Project

Non finito: Michelangelo, Rilke, and the Poetics of the Fragment

Acronym
Non finito
Code
01P09217
Duration
01 November 2017 → 31 October 2020
Funding
Regional and community funding: Special Research Fund
Research disciplines
  • Humanities and the arts
    • Curatorial and related studies
    • History
    • Other history and archaeology
    • Art studies and sciences
    • Artistic design
    • Audiovisual art and digital media
    • Heritage
    • Music
    • Theatre and performance
    • Visual arts
    • Other arts
    • Product development
    • Study of regions
Keywords
non finito
 
Project description

The project reevaluates the relation between modern theories of literary, psychoanalytical, and philosophical fragmentation and Michelangelo Buonarroti’s late artistic style, non finito.
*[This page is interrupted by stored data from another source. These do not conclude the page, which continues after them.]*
## monoclinic Ta4W3(010) slab (space group Cm), slab thickness = 6.4 Å
DFT (PBEsol) results
vacuum work function: 4.21 eV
Computed values

- a-HfO₂ (6.7 OH/nm²), reaction O-H* + ZrCl4 → O-ZrCl3* + HCl, 1.19 nm² cell: ωB97M-V//r2SCAN+rVV10 (remark: r2SCAN+rVV10 missed its lab check on barriers; includes a surface proton's move; one patch of a glass that a learned potential made) activation barrier from the adsorbed state 1.19 eV
- the gas-phase dissociative ionization e⁻ + CHF2OCH3 → CHF2OCH2 + H⁺ + 2 e⁻, parent molecule: difluoromethyl methyl ether: CCSD(T)//ωB97X-D3(BJ) thermochemical threshold at 0 K 17.85 eV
Simulation summary

amorphous InGaZnO$_{4}$ (a-InGaZnO$_{4}$), O atom (bonded to 2 In, 1 Ga and 1 Zn; 3.13 Å from the defect) at an O vacancy holding one H (charge +1; as H on metal; the missing O was bonded to 2 In and 1 Zn; nearest metals In at 2.0 Å, In at 2.2 Å, Zn at 2.6 Å, Ga at 3.4 Å and Ga at 3.6 Å) | LAK on r2SCAN geometries (remark: such values missed their lab check; a learned potential made the glass; includes a lasting rearrangement of the glass; the sign means little, as η is near 1) | ¹⁷O quadrupolar coupling constant C_Q 2.96 MHz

DFT results

Ba2CuO2F2 [I4/mmm], neutral Ba vacancy, 35-atom cell, from the pure elements | r2SCAN+SOC (remark: doubtful: it includes the strain energy of another functional's geometry) | formation energy 6.60 eV
Hf5SSe9 [P3m1], O_i[0] defect, relative to the pure elements, supercell of 45 atoms | HSE06+D3(BJ) (remark: doubtful: it includes the strain energy of another functional's geometry) | formation energy -1.74 eV
K4Ag2SbBi [Amm2], Bi_Sb[0] defect, relative to the pure elements, supercell of 32 atoms | PET-OMat-S (machine-learned potential) | formation energy 0.31 eV
Ca2Ni2Zn [Immm], neutral Ca-on-Zn antisite, 40-atom cell, from the pure elements | r2SCAN+rVV10 | formation energy 1.60 eV
NbAu2 [I4/mmm], Au_Nb[0] defect, 27-atom supercell, Nb-rich conditions | hybrid DFT (HSE06) (remark: doubtful: it includes the strain energy of another functional's geometry) | formation energy 1.15 eV
GaAl6N3P4 [R3m], P_N[0] defect (next to 3 Al and 1 Ga), relative to the pure elements, supercell of 42 atoms | hybrid DFT (HSE06) (remark: doubtful: it includes the strain energy of another functional's geometry) | formation energy -0.53 eV
MoO3 [P1], V_O[0] defect (site 9 of 12), 32-atom supercell, Mo-rich conditions | DFT (LDA) (remark: doubtful: it includes the strain energy of another functional's geometry) | formation energy 1.02 eV
Al2S3 [R-3], V_Al[0] defect (site 2 of 3), 70-atom supercell, Al-rich conditions | PET-OMAD-S (machine-learned potential) | formation energy 5.08 eV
{"formula": "Zr2Ni2Au", "sg": "P4/mbm, tetragonal", "case": "(100) slab, 10.4 Å thick film", "xc": "vdW-DF-cx", "remark": "doubtful: it includes the strain energy of another functional's geometry", "surface energy γ [J m-2]": 2.47}
{"formula": "CuBi3O6", "sg": "P2/m, monoclinic", "case": "(110) slab, 6.3 Å thick film", "xc": "vdW-DF3-opt2", "remark": "doubtful: it includes the strain energy of another functional's geometry", "surface energy γ [J m-2]": 0.51}
{"formula": "LaScNi2Ga2", "sg": "P-3m1, trigonal", "case": "(10-10) slab, 3.7 Å thick film", "xc": "HSE06", "remark": "doubtful: it includes the strain energy of another functional's geometry", "surface energy γ [J m-2]": 1.59}
{"formula": "NbIr", "sg": "P2_1/m, monoclinic", "case": "(001) slab, 9.8 Å thick film", "xc": "r2SCAN", "remark": "doubtful: it includes the strain energy of another functional's geometry", "surface energy γ [J m-2]": 2.28}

[DFT (r2SCAN)] CaK3HP2O8 [C2/m]: distance to the next valence band = 0.05 eV
[DFT (r2SCAN)] Na3TeF [Pm-3m]: distance to the next valence band = 0.88 eV
[r2SCAN+rVV10] CuAg3Cl4 [I-42m]: distance to the next valence band = 0.51 eV
[r2SCAN+rVV10] K3BrCl2 [P-3m1]: distance to the next valence band = 0.00 eV
[r2SCAN+rVV10] Tl5Se2I [I4/mcm]: distance to the next valence band = 0.01 eV
[DFT (r2SCAN)] TiCaN2 [Pna21]: distance to the next valence band = 0.35 eV
[DFT (r2SCAN)] K6Si2O7 [P21/c]: distance to the next valence band = 0.00 eV
[DFT (r2SCAN)] La5C2Cl9 [P-1]: distance to the next valence band = 0.00 eV
[DFT (r2SCAN)] Sn4Sr4Ba3 [Immm]: distance to the next valence band = 0.13 eV
[r2SCAN+rVV10] BiPS4 [Ibca]: distance to the next valence band = 0.00 eV
[r2SCAN+rVV10] C10H20O2Si [P-1]: distance to the next valence band = 0.00 eV
[DFT (r2SCAN)] orthorhombic Ta3N5: distance to the next valence band = 0.24 eV
[DFT (r2SCAN)] Zn2Na14S9 [P-3]: distance to the next valence band = 0.00 eV
[DFT (r2SCAN)] Th2LaLiN4 [Cmcm]: distance to the next valence band = 0.02 eV
[r2SCAN+rVV10] Cs2GeI2Cl4 [I4/mmm]: distance to the next valence band = 0.00 eV
[DFT (r2SCAN)] TlAgC2O6 [R-3]: distance to the next valence band = 0.00 eV
[DFT (r2SCAN)] InPO4 [Pnma]: distance to the next valence band = 0.00 eV
[r2SCAN+rVV10] antifluorite Rb2O: distance to the next valence band = 0.00 eV
[r2SCAN+rVV10] Ca2SrBaS4 [Imma]: distance to the next valence band = 0.00 eV
[DFT (r2SCAN)] PdNi2Rb2S4 [Fmmm]: distance to the next valence band = 0.03 eV
[DFT (r2SCAN)] LiSGaF (LiSrGaF6) [P-31c]: distance to the next valence band = 0.00 eV
[DFT (r2SCAN)] Ga2SrS4 [Cccm]: distance to the next valence band = 0.00 eV
[DFT (r2SCAN)] Ca8N4Se [F-43m]: distance to the next valence band = 1.28 eV
[DFT (r2SCAN)] W2CuHoO8 [P2/c]: distance to the next valence band = 0.15 eV
[r2SCAN+rVV10] PaSr2Cs3Se6 [C2/m]: distance to the next valence band = 0.05 eV
[r2SCAN+rVV10] SrSn4Te5 [Immm]: distance to the next valence band = 0.64 eV
[r2SCAN+rVV10] C8H4ClN2OTl [P21/c]: distance to the next valence band = 0.00 eV
[DFT (r2SCAN)] SnIn2O5 [Cmcm]: distance to the next valence band = 0.05 eV
[DFT (r2SCAN)] Mo2GaKO8 [C2/c]: distance to the next valence band = 0.00 eV
[r2SCAN+rVV10] C16H12CdN10O6 [P-1]: distance to the next valence band = 0.07 eV
[DFT (r2SCAN)] BiMg2O2(PO4) [Pnma]: distance to the next valence band = 0.00 eV
[r2SCAN+rVV10] Na2InAlS4 [I-4]: distance to the next valence band = 0.31 eV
Ba₄Pd₄SeTe₃ (space group Imm2, #44), biaxially strained by +3% in the (010) plane by PBEsol -> lowest optical phonon at the zone centre (negative if imaginary) 43.58 cm⁻¹
Y2LuAlO (space group P4/mmm), at 5 GPa by PBEsol -> lowest optical phonon at the zone centre (negative if imaginary) 125.8 cm⁻¹
MgSrZn (space group P4/nmm, #129) by HSE06 -> lowest optical phonon at the zone centre (negative if imaginary) 77.52 cm⁻¹
L12 MnNi₃ (space group Pm-3m, #221) by PET-OMat-S (machine-learned potential) -> lowest optical phonon at the zone centre (negative if imaginary) 211.1 cm⁻¹
Al₄Ti₅Zn (space group P4/mmm, #123) by PET-MAD-S 1.6 (machine-learned potential) -> lowest optical phonon at the zone centre (negative if imaginary) 80.33 cm⁻¹
CdSeTe₄Zn₄ (space group R3m, #160) by PBEsol -> lowest optical phonon at the zone centre (negative if imaginary) 25.49 cm⁻¹, mean lattice thermal conductivity at 300 K 4.485 W/(m K), lattice thermal conductivity across the c axis at 300 K 5.039 W/(m K), mean lattice thermal conductivity at 300 K with a single isotope of each element 4.585 W/(m K)
Te₂TlY (space group R3m, #160), using the TlBiTe₂ cell parameters by r2SCAN -> lowest optical phonon at the zone centre (negative if imaginary) 39.77 cm⁻¹
Al₄GaN₅ (space group Immm, #71), biaxially strained by -3.6% in the (001) plane by r2SCAN+D4 -> lowest optical phonon at the zone centre (negative if imaginary) 184.0 cm⁻¹, mean electronic relative permittivity 4.953, long-wavelength refractive index (mean over directions) 2.225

First-principles data

BeCdGe2As4 [I-42m, no. 121] was studied in PET-OMat-S (machine-learned potential), where its ΔEf equals -0.1 eV/atom.
Within PET-OMat-S (machine-learned potential), TiSi5C6 [P3m1, no. 156] is found to have a ΔEf of -0.2 eV/atom.
Within r2SCAN+SOC, LaSiAl3 [I4mm, no. 107] is found to have a ΔEf of -0.4 eV/atom.
Within DFT (PBEsol), Zn2ZrN2 [P-3m1] is found to have a ΔEf of -0.6 eV/atom.
CaMgSn2O6 [Imm2, no. 44] was studied in DFT (PBEsol), where its ΔEf equals -2.2 eV/atom.
Sc4RhPd3 [P4/mmm] was studied in r2SCAN+SOC, where its ΔEf equals -1.0 eV/atom.
Cs2TaBiO6 [Fm-3m] was studied in MACE-MPA-0 (machine-learned potential), where its ΔEf equals -1.8 eV/atom.
Ir2CoAl3 [P-3m1] was studied in AM05, where its ΔEf equals -0.8 eV/atom.
Lu4SnC2Bi [P-6m2] was studied in AM05, where its ΔEf equals -0.6 eV/atom.
Within SCAN, CaPdCuGa2 [I-4m2, no. 119] (remark: doubtful: it includes the strain energy of another functional's geometry) is found to have a ΔEf of -0.6 eV/atom.
RbAuSeSO8 [P1] was studied in DFT (r2SCAN), where its ΔEf equals -1.1 eV/atom.
Within hybrid DFT (HSE06), ordered Cd0.75Hg0.25Se [R3m, no. 160] is found to have a ΔEf of -0.7 eV/atom.
Within DFT (r2SCAN), RuGa3 [P42/mnm] is found to have a ΔEf of -0.4 eV/atom.
Within optPBE-vdW, NdPdGa6 [P4/mmm, no. 123] is found to have a ΔEf of -0.5 eV/atom.
Ba2SrAl2As4 [C2/m, no. 12] was studied in DFT (PBEsol), where its ΔEf equals -1.0 eV/atom.
Within DFT (PBEsol), Ag2ZnGa [Cmmm, no. 65] is found to have a ΔEf of 0.0 eV/atom.
Within DFT (r2SCAN), TaV2Si6 [C222] is found to have a ΔEf of -0.4 eV/atom.
Within DFT (PBEsol), LaYO2 [R-3m, no. 166] is found to have a ΔEf of -2.9 eV/atom.
Within SevenNet-0 (machine-learned potential), MoCu2 [I4/mmm] is found to have a ΔEf of 0.2 eV/atom.
MgGa2S3Se [P1] was studied in r2SCAN+rVV10, where its ΔEf equals -1.1 eV/atom.
Cd2Hg2Se3Te [P3m1] was studied in DFT (r2SCAN), where its ΔEf equals -0.5 eV/atom.
Within DFT (r2SCAN), ordered LaP0.8As0.2 [Immm, no. 71] is found to have a ΔEf of -1.8 eV/atom.
Within hybrid DFT (HSE06), Sn2Ge9Si [P3m1, no. 156] is found to have a ΔEf of 0.1 eV/atom.
Nb6PtAg [Pm-3, no. 200] was studied in DFT (PBEsol), where its ΔEf equals -0.1 eV/atom.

The research explores the influence of Michelangelo’s poetry on Rainer Maris Rilke’s oeuvre and the latter’s translation of Michelangelo’s poems, as well as the development of later variations of non finito in Modernism.
The second module of the project analyzes the manuscripts of Michelangelo’s poetry and will result in the creation of a new critical edition and facsimile. It will include all of the hitherto unpublished drawings on the margins of Michelangelo’s poetical works.
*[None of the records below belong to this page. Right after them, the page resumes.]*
{"formula": "ScMgCu", "sg": "P-62m", "xc": "DFT-r2SCAN", "optical dielectric constant (real part, 633 nm)": -11, "imaginary permittivity ε″ at 633 nm": 13}
{"formula": "monoclinic Ir1 La3 Rh1", "sg": "#12", "xc": "DFT-r2SCAN", "optical dielectric constant (real part, 633 nm)": 3.5, "imaginary permittivity ε″ at 633 nm": 15}
{"formula": "tetragonal Cu2 Ga1 Mn1 S4", "sg": "#121", "xc": "DFT-r2SCAN", "optical dielectric constant (real part, 633 nm)": 4.6, "imaginary permittivity ε″ at 633 nm": 0.56}
{"formula": "RhIrZn4Si2", "sg": "P-6m2", "xc": "DFT-r2SCAN", "optical dielectric constant (real part, 633 nm)": 3.8, "imaginary permittivity ε″ at 633 nm": 11}
{"formula": "monoclinic Bi1 Sn1", "sg": "#12", "xc": "r²SCAN+rVV10", "optical dielectric constant (real part, 633 nm)": -33, "imaginary permittivity ε″ at 633 nm": 17}
{"formula": "Zn5Ga8Al", "sg": "I-4", "xc": "DFT-r2SCAN", "optical dielectric constant (real part, 633 nm)": -40, "imaginary permittivity ε″ at 633 nm": 43}
{"formula": "orthorhombic C2 Fe2 La1", "sg": "#70", "xc": "DFT-r2SCAN", "optical dielectric constant (real part, 633 nm)": 2.6, "imaginary permittivity ε″ at 633 nm": 19}
{"formula": "rhombohedral Ga1 La1 N1", "sg": "#166", "xc": "DFT-r2SCAN", "optical dielectric constant (real part, 633 nm)": 13, "imaginary permittivity ε″ at 633 nm": 7.6}
{"formula": "tetragonal Hf2 N1 Sn2 Y2", "sg": "#139", "xc": "DFT-r2SCAN", "optical dielectric constant (real part, 633 nm)": 4.6, "imaginary permittivity ε″ at 633 nm": 16}
{"formula": "orthorhombic Ba2 Ge1 Zn5", "sg": "#63", "xc": "DFT-r2SCAN", "optical dielectric constant (real part, 633 nm)": -8.8, "imaginary permittivity ε″ at 633 nm": 21}
{"formula": "orthorhombic Ga1 Ge1 N1 Y4", "sg": "#63", "xc": "DFT-r2SCAN", "optical dielectric constant (real part, 633 nm)": 0.20, "imaginary permittivity ε″ at 633 nm": 15}
{"formula": "BaMg9Al3", "sg": "C2/m", "xc": "DFT-r2SCAN", "optical dielectric constant (real part, 633 nm)": -24, "imaginary permittivity ε″ at 633 nm": 22}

DFT results

r²SCAN gives an O atom (bonded to 2 In and 1 Zn; 3.01 Å from the defect) at an O vacancy (charge 0; the missing O was bonded to 2 In and 1 Zn; nearest metals Zn at 1.7 Å, In at 1.8 Å, In at 2.3 Å, Ga at 3.2 Å and Ga at 3.2 Å) in a-InGaZnO$_4$ (cooling rate 270 K/ps) (remark: not checked against measurements; a learned potential made the glass; with the core hole its sign may differ) an initial-state O 1s core-level shift (CLS) from the mean O binding energy in the defect-free film of -0.39 eV and an initial-state O 1s core-level binding energy shift relative to the same atom in the defect-free structure of 0.10 eV.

The last module of the project proposes a broader meta-analysis of theories of fragmentation in relation to Freud’s theory of the unconscious and his understanding of Italy as a site of abiding importance, inflected by his writings on Michelangelo. The module will also center on the problem of poetic tone that transpires through the composite figure of text-image in both Rilke and
Michelangelo, as well as in 20th century French and German symbolism spanning from Stéphane Mallarmé to Paul Celan and René Char, and will make use of media theories about the porous nature of text and image. Together, these three modules trace a history of the fragment in literature, philosophy, and poetry to Michelangelo’s Rime and non-finito, underlying the importance of the fragment in the production of Western cultural edifices.